While not as well known as fellow Time publication Southern Living, Southern Accents had a circulation of 400,000. However, in the last six months, its advertising revenue dropped by over 37 percent, to an anemic 176.5 pages. These plunging numbers represent a company-wide trend; in Fall 2008, Time shuttered Cottage Living and, in January, it put the Southern Living at Home direct sales segment up for sale.
While Time seems to be souring on its Southern titles, it is worth noting that this is only a small part of a much larger trend. From Blender to Trader Monthly to Playboy, lifestyle magazines have been taking a hit lately, as large publishers have increasingly questioned the value of reaching niche audiences, at least in print. (DailyFinance's Jeff Bercovici addressed the difficulties faced by print media in his recent Media Brain Trust piece.)
On some level, the movement of content to the internet makes sense: after all, with readers increasingly moving to the internet, it is worth asking why, exactly, a company would want to spend large sums of money on print ads. On the other hand, however, one could argue that media companies -- Time in particular -- are applying a one-size-fits-all approach to their lifestyle mags.
While magazines like Blender and Trader Monthly appeal to web-savvy readers who will easily make the transition to online content, many members of Southern Accents' core audience may be less likely to follow this move.

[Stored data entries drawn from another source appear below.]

Al 25.511 -13.814 6.822
Sb 20.466 -7.574 6.84
Al 22.986 -6.689 6.821
Sb 15.377 -4.037 6.838
Sb 22.922 -4.016 6.75
Sb 30.588 -3.987 6.842
Al 17.878 -3.126 6.756
Al 25.443 -3.131 6.753
Al 12.664 0.43 6.804
Al 17.976 -13.802 6.871
Sb 17.976 -11.132 6.906
Sb 25.545 -11.137 6.85
Al 20.492 -10.247 6.855
Al 28.079 -10.25 6.9
Sb 28.08 -7.57 6.868
Al 15.424 -6.711 6.903
Al 30.616 -6.67 6.947
Al 33.121 -3.041 6.887
Al 12.933 -10.292 7.009
Sb 12.922 -7.631 7.004
Sb 33.166 -11.178 7.055
Sb 35.71 -7.551 7.111
Al 7.866 -6.768 7.219
Al 10.372 -3.279 7.194
Sb 7.862 -4.106 7.311
Al 38.258 -6.694 7.359
Sb 38.305 -4.013 7.466
Sb 3.125 -0.453 7.529
Al 40.865 -3.132 7.55
Al 0.626 0.46 7.616
Al 8.001 0.488 7.557
Sb 10.368 -0.661 7.81
Sb 41.056 -0.456 7.819
Al 38.551 0.475 7.961
Sb 8.461 3.116 7.953
Sb 38.785 3.149 8.134
Al 36.362 7.616 8.226
Al 11.054 3.929 8.324
Al 33.866 4.056 8.346
Sb 11.064 6.628 8.289
Sb 33.852 6.728 8.352
Al 13.604 7.559 8.398
Sb 16.275 3.115 8.543
Sb 31.39 3.134 8.532
Al 31.606 0.472 8.614
Sb 23.869 3.106 8.646
Sb 29.097 -0.45 8.744
Sb 21.487 -0.452 8.797
Sb 24.173 -18.289 8.895
Al 26.709 -17.387 8.906
Al 21.644 -3.123 8.921
Al 19.143 -17.393 8.974
Sb 19.21 -14.714 9.045
Sb 26.782 -14.71 8.999
Al 21.729 -13.82 9.005
Sb 21.752 -11.143 9.035
Al 24.275 -10.252 9.033
Sb 24.263 -7.576 9.01
Al 19.193 -6.687 9.023
Al 26.791 -6.689 9.037
Sb 19.13 -4.013 8.955
Sb 26.739 -4.014 8.954
Al 29.324 -13.833 9.07
Sb 29.358 -11.148 9.094
Al 16.705 -10.254 9.099
Sb 16.678 -7.581 9.091
Sb 14.189 -11.138 9.195
Al 31.897 -10.254 9.215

Given the magazine's focus on "gracious living," antiquing, and elegant entertaining, it seems that it probably doesn't hit the same fused-to-the-laptop mentality that characterizes much of the younger demographic.
As Time -- and its advertisers -- drain much of the bathwater out of the periodical trade, it seems likely that they will find themselves flushing a few babies as well. If Southern Accent is any indication, it might be a good time to take a step back and consider the value of retrenchment, as opposed to wholesale closure.